Many hold unfavorable views of America, but Washington's tsunami aid and promotion of democracy have helped reverse the trend.

June 24, 2005|Sonni Efron | Times Staff Writer

WASHINGTON — America's battered image abroad has improved slightly over the last year, boosted in Europe, Russia and the Middle East by U.S. aid to tsunami victims and the Bush administration's focus on promoting democracy, according to a new poll.

However, Muslims and Europeans continued to hold mostly unfavorable opinions of the United States, and large majorities in most nations do not believe U.S. foreign policy takes their interests into account, the 16-nation survey by the Pew Research Center found.

"Anti-Americanism is entrenched in many countries in the world, especially in Europe," said Andrew Kohut, director of the Pew Global Attitudes Project. "But we have seen some progress," he added, notably in India and Indonesia, where the U.S. image improved dramatically following widely hailed American aid after the Indian Ocean tsunami in December.

The survey shows that "it's possible for the United States to make progress," Kohut said, although he said anti-Americanism remained a major problem.

In France, for example, 62% of those surveyed had a favorable view of the U.S. five years ago. That dropped to 37% in 2004 but edged up to 43% this year, the survey found.

Attitudes toward the U.S. also improved slightly over the 2004 findings in Germany, Spain, Russia and Pakistan. But the U.S. image improved dramatically in Jordan and Lebanon, where pressure from President Bush contributed to Syria's decision to withdraw its troops.

> _WHAT TO DO_:
1) Answer these short questions from the article on America's image abroad.
(a) How many nations did the Pew Research Center survey cover?
(b) Who is the director of the Pew Global Attitudes Project?
(c) What percentage of those surveyed in France had a favorable view of the U.S. in 2004?
2) Decide whether each statement below agrees with the article on America's image abroad, replying yes or no and quoting the words that settle it.
(a) Muslims and Europeans now held mostly favorable opinions of the United States.
(b) The U.S. image improved dramatically in India and Indonesia.
(c) Attitudes toward the U.S. became slightly worse in Germany and Spain compared with the 2004 findings.

> _DATASET EXTRACT_:

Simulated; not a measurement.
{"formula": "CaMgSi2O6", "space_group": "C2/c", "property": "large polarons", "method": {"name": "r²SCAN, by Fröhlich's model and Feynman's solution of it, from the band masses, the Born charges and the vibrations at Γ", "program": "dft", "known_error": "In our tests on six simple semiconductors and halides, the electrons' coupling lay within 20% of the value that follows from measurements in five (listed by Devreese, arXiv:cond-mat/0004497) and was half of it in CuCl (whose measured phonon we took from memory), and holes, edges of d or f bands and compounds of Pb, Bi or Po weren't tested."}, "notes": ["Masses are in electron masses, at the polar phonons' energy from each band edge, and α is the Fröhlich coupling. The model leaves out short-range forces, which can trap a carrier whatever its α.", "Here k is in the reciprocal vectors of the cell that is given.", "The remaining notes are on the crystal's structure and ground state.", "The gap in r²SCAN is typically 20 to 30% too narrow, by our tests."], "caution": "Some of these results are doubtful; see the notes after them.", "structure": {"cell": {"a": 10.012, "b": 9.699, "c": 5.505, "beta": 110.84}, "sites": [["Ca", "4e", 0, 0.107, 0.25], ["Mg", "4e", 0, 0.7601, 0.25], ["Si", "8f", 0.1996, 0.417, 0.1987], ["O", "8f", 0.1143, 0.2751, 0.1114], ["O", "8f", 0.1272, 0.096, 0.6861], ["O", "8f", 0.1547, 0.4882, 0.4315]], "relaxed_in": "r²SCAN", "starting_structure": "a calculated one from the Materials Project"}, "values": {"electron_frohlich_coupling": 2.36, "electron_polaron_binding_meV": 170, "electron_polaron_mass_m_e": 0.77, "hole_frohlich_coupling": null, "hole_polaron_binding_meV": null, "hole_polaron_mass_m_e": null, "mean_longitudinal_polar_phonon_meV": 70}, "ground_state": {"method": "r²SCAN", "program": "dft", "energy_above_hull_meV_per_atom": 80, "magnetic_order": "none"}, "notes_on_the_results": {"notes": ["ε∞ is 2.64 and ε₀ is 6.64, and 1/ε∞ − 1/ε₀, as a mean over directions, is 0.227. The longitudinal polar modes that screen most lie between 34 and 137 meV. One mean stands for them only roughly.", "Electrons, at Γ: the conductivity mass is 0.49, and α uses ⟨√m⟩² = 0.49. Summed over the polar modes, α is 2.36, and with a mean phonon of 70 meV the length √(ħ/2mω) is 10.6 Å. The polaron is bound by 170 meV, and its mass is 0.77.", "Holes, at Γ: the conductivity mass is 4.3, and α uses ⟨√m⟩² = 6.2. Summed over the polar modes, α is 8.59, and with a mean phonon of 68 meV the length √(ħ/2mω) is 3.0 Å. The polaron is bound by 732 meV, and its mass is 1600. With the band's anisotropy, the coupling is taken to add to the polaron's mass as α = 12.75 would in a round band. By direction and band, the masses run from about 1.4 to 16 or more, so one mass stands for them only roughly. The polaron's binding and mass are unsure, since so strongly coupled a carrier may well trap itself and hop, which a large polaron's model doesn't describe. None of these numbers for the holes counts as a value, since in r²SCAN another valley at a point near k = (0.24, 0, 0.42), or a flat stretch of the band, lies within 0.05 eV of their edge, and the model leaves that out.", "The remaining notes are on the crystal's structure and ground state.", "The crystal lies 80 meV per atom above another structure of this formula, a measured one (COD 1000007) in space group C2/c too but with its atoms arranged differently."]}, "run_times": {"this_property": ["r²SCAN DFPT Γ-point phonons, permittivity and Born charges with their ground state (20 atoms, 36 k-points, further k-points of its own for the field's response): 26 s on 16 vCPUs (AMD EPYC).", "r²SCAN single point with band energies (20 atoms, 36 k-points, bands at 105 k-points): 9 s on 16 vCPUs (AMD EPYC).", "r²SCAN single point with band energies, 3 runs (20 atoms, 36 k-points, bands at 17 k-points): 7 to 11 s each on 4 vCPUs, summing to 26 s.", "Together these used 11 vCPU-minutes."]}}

> _ANSWERS TO THE EXERCISES_:
1)
(a) The survey covered 16 nations.
(b) The director is Andrew Kohut.
(c) The figure was 37%.

2)
(a) No: "Muslims and Europeans continued to hold mostly unfavorable opinions of the United States".
(b) Yes: "notably in India and Indonesia, where the U.S. image improved dramatically".
(c) No: "Attitudes toward the U.S. also improved slightly over the 2004 findings in Germany, Spain, Russia and Pakistan."